The value of $$\lambda$$ can significantly affect the results of regularized polynomial regression on the training and validation set. We use a validation set to evaluate how good each $$\lambda$$ value is. After selecting the best $$\lambda$$ value using the validation set, we can then evaluate the model on the test set to estimate how well the model will perform on actual unseen data.

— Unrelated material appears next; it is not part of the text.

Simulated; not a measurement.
{"formula": "TaV2Se2S4", "space_group": "P3m1", "property": "plasma frequency and Fermi velocity", "method": {"name": "r²SCAN+rVV10", "program": "The DFT code and BoltzTraP2 26.3.1", "known_error": "In our tests on 28 metals, its plasma frequencies missed the measured ones by 13% in the median and were mostly too high, most of all in the magnets Fe and FeSn, at 1.7 and 2.6 times the measured."}, "notes": ["BoltzTraP2 interpolated the bands from 969 irreducible k-points. The sums over the Fermi surface are at 300 K, without spin–orbit coupling. The plasma frequency is Drude's, unscreened. All electrons are taken to have one mean free path λ, which isn't calculated. Correlations that make electrons heavier are left out.", "These are the figures of the magnetic order that is given, and can change much with that order.", "The remaining notes are on the crystal's structure and ground state.", "Without a U, r²SCAN+rVV10 can turn an insulating sulfide or selenide with moments into a metal, as r²SCAN did GaV₄S₈ in our tests, though most such metals had no gap in HSE06 either.", "r²SCAN+rVV10 can give a metal moments that are too large, or that the real one lacks, and can choose the wrong order."], "caution": "Some of these results are doubtful; see the notes after them.", "values": {"plasma_frequency_eV": 1.47, "rms_fermi_velocity_1e5_m_per_s": 2.87, "resistivity_times_mean_free_path_1e-16_ohm_m2": 68.4, "lowest_plasma_frequency_eV": 0.18, "highest_plasma_frequency_eV": 1.79, "resistivity_times_mean_free_path_along_best_axis_1e-16_ohm_m2": 45.8, "resistivity_times_mean_free_path_along_worst_axis_1e-16_ohm_m2": null, "spin_polarisation_of_current_percent": -18}, "structure": {"cell": {"a": 3.285, "c": 19.097}, "sites": [["Ta", "1a", 0, 0, 0], ["V", "1a", 0, 0, 0.3573], ["V", "1b", "1/3", "2/3", 0.6709], ["Se", "1b", "1/3", "2/3", 0.0903], ["Se", "1b", "1/3", "2/3", 0.9098], ["S", "1a", 0, 0, 0.5948], ["S", "1a", 0, 0, 0.7471], ["S", "1b", "1/3", "2/3", 0.2811], ["S", "1b", "1/3", "2/3", 0.4335]], "relaxed_in": "r²SCAN+rVV10", "starting_structure": "a calculated one from the Alexandria database"}, "ground_state": {"method": "r²SCAN+rVV10", "program": "dft", "energy_above_hull_meV_per_atom": 114, "magnetic_order": "ferrimagnetic", "kind_of_order_is_decided_in_this_method": false}, "notes_on_the_results": {"notes": ["The plasma frequency is 1.79 eV in the ab plane and 0.18 along c, with a root mean square of 1.47.", "The resistivity times λ is 45.8 × 10⁻¹⁶ Ω m² in the ab plane and 4900 along c, with a harmonic mean of 68.4. A product of over 999 isn't given as a value, since it is only rough, and the k-mesh's noise can make it far too low.", "The mean plasma frequency is 0.94 eV for the majority spin and 1.12 eV for the minority spin, which add in squares. In these sums the two spins have 0.09 and 0.11 states per eV and atom, with root-mean-square velocities of 2.68 and 3.02 × 10⁵ m/s. With one relaxation time, the current's spin polarisation is 18%, in favour of the minority spin.", "A plasma frequency under 0.2 eV may be mostly the k-mesh's noise.", "In this method it has few carriers, whose number rests on a slight overlap of the bands, so these figures are only rough.", "The remaining notes are on the crystal's structure and ground state.", "The magnetic order is undecided, since the lowest states are too close to rank with confidence.", "Spin–orbit coupling takes the ground state's density of states at the Fermi level from 0.20 to 0.26 per eV per atom."]}, "run_times": {"this_property": ["r²SCAN+rVV10 single point with band energies, 8 runs (9 atoms, 900 k-points, spin-polarised): from 20 s (bands at 54 k-points) to 99 s (bands at 320 k-points) on 16 vCPUs, summing to 7.7 min.", "BoltzTraP2, band interpolation and Boltzmann transport, 4 runs (9 atoms, 11 bands): from 4 s (54 irreducible k-points) to 8 s (969 irreducible k-points) on 4 vCPUs (Intel Xeon), summing to 21 s.", "Together these used 2.1 vCPU-hours."]}}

validationCurve <- function(X, y, Xval, yval, maxit) {
lambda_vec = c(0, 0.001, 0.003, 0.01, 0.03, 0.1, 0.3, 1, 3, 10)
m = length(lambda_vec)
error.train = matrix(0, m, 1)
error.valid = matrix(0, m, 1)
for(i in 1:m) {
lambda = lambda_vec[i]
theta <- trainLinearReg(X, y, lambda, maxit)
error.train[i] = computeCost(theta, X, y, 0)
error.valid[i] = computeCost(theta, Xval, yval, 0)
}
list(lambda_vec=lambda_vec, error.train=error.train, error.valid=error.valid)
}
list[lambda_vec, error.train, error.valid] <- validationCurve(X_poly, y, X_poly_val, yval, 200)

df_cv <- data.frame(lambda_vec=lambda_vec, error.train=error.train, error.valid=error.valid)
ggplot(df_cv, aes(lambda_vec)) + geom_line(aes(y=error.train, col="training error")) +
geom_line(aes(y=error.valid, col="validation error")) +
labs(x="Lambda", y="Error") +
scale_color_discrete(name="")